With the core business growing at an impressive rate, analysts on Wall Street rate Silicon Motion Technology Corporation (NASDAQ:SIMO) as a ‘Buy’ with a $94.38 price target, implying an 18.12% upside potential from current levels. As of the end of Q1 2024, 46 hedge funds out of 920 tracked by Insider Monkey held stakes in the company.
6. Rambus Inc. (NASDAQ:RMBS)
Market Cap as of 16/08/2024: $5.03 Billion
Enterprise Value: $4.62 Billion
Upside Potential: 31.78%
Rambus Inc. (NASDAQ:RMBS) is a semiconductor products company that offers DDR memory interface chips and DDR4 memory interface chips to module manufacturers. It also provides a collection of security intellectual property solutions, such as crypto components, hardware foundations of security, fast protocol engines, chip distribution technologies, and patents that span memory design, rapid serial connections, and security items.

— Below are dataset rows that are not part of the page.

First-principles data

compound; symmetry; system; method; volume [Å³/atom]; experimental value
ordered ZnS0.25Se0.5Te0.25; I-4; -; r²SCAN; 23.3; -
CsLu2F7; Cmmm; -; optB88-vdW; 17.1; -
TiTa2WN4; P3m1; -; r2SCAN+SOC; 10.3; -
V; Pm-3n; -; HSE06; 13.3; V (Im-3m): volume 13.89 Å³/atom (diffraction)
SrLa2O2F4; I4/mmm; -; r²SCAN; 14.9; -
SrHfO3; Cmcm; -; MACE-MPA-0+D3(BJ) (machine-learned potential); 13.5; -
Sc4BSe3; Cmmm; -; HSE06; 19.0; -
K3RbBeSb2; R3m; -; GGA-PBEsol; 40.3; -
TaNbCo3Cu; R3m; +1.5% biaxial strain in the (0001) plane; HSE06; 12.9; -
TaAu2; I4/mmm; -; r2SCAN+rVV10; 17.2; -
LaHf2Al4; I4/mmm; -; HSE06; 21.3; -
Zr4CN2O; P2/m; -; LDA; 11.9; -
InAl6Sb3As4; C2/m; P = 8 GPa; r2SCAN+SOC; 19.3; -
ordered Cd0.5Zn0.5Se0.25S0.75; C2; -; HISS; 22.9; -
RhPt2Sn; P4/mmm; -; r2SCAN+rVV10; 15.7; -
Ca2NH; P-3m1; -; GGA-PBEsol; 15.7; Ca2NH (Fd-3m): volume 16.28 Å³/atom (293 K, diffraction)
BaSrMn2Sn2Sb2; Amm2; -; MACE-MPA-0 (machine-learned potential); 28.2; -
HfMoTi2Si4; Pm; -; AM05; 14.8; -
ordered In0.2Al0.8N; R-3m; P = 12 GPa; r²SCAN; 8.7; -
Cs2S; Fm-3m; -; r²SCAN; 45.4; Cs2S (Pnma): volume 39.93 Å³/atom (diffraction)
ordered In0.2Ga0.8P0.8Sb0.2; Cm; -; N12; 22.3; -
ordered W0.75Mo0.25; R-3m; -; HISS; 15.6; -
Ca4AsSbO; I4mm; (100) biaxial strain, ε = -0.8%; r2SCAN+D3(BJ); 23.5; -
Ga2Al2As3Bi; Cmm2; -; GFN1-xTB (tight binding); 26.2; -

Rambus Inc. (NASDAQ:RMBS) ranks sixth on the list of best debt-free stocks to buy, given its low debt level of about $30 million. It has embarked on a new strategy of developing an industry-leading product roadmap for data centers and AI. Consequently, it is projecting a solid third quarter driven by double-digit sequential chip growth again. Revenue in the second quarter increased to $132.1 million from $119.8 million a year ago.
The company is investing strategically in new products and technologies for data centers and devices for clients, showing its belief in expanding the data center and AI sectors. Even though there has been a drop in revenues from the contract and other silicon IP sources due to sales of assets in the previous year, Rambus Inc. (NASDAQ:RMBS) anticipates a growth rate of 10% to 15% in these areas compared to the year before.
While the stock is down by 33% for the year, it trades at a price-to-earnings multiple of 20. The stock is trading at a discount, considering the average P/E in the technology sector is 31. Rambus Inc. (NASDAQ:RMBS) is currently rated as a ‘Buy’ with an average price target of $77.75, implying a 31.78% upside potential from current levels. According to Insider Monkey, the number of hedge funds holding stakes in the company dropped to 25 in Q1 2024 from 29 as of the end of 2023.
In its first quarter 2024 investor letter, Carillon Chartwell Small Cap Growth Fund stated the following regarding Rambus Inc. (NASDAQ:RMBS). Here is what the fund said:
“Rambus Inc. (NASDAQ:RMBS) shares lagged as the company disappointed investors with weak guidance for the first quarter of 2024, due to lower product revenues for the semiconductors it makes. Spending on traditional servers has been lower, replaced by AI spending, which is having a negative impact on Rambus.”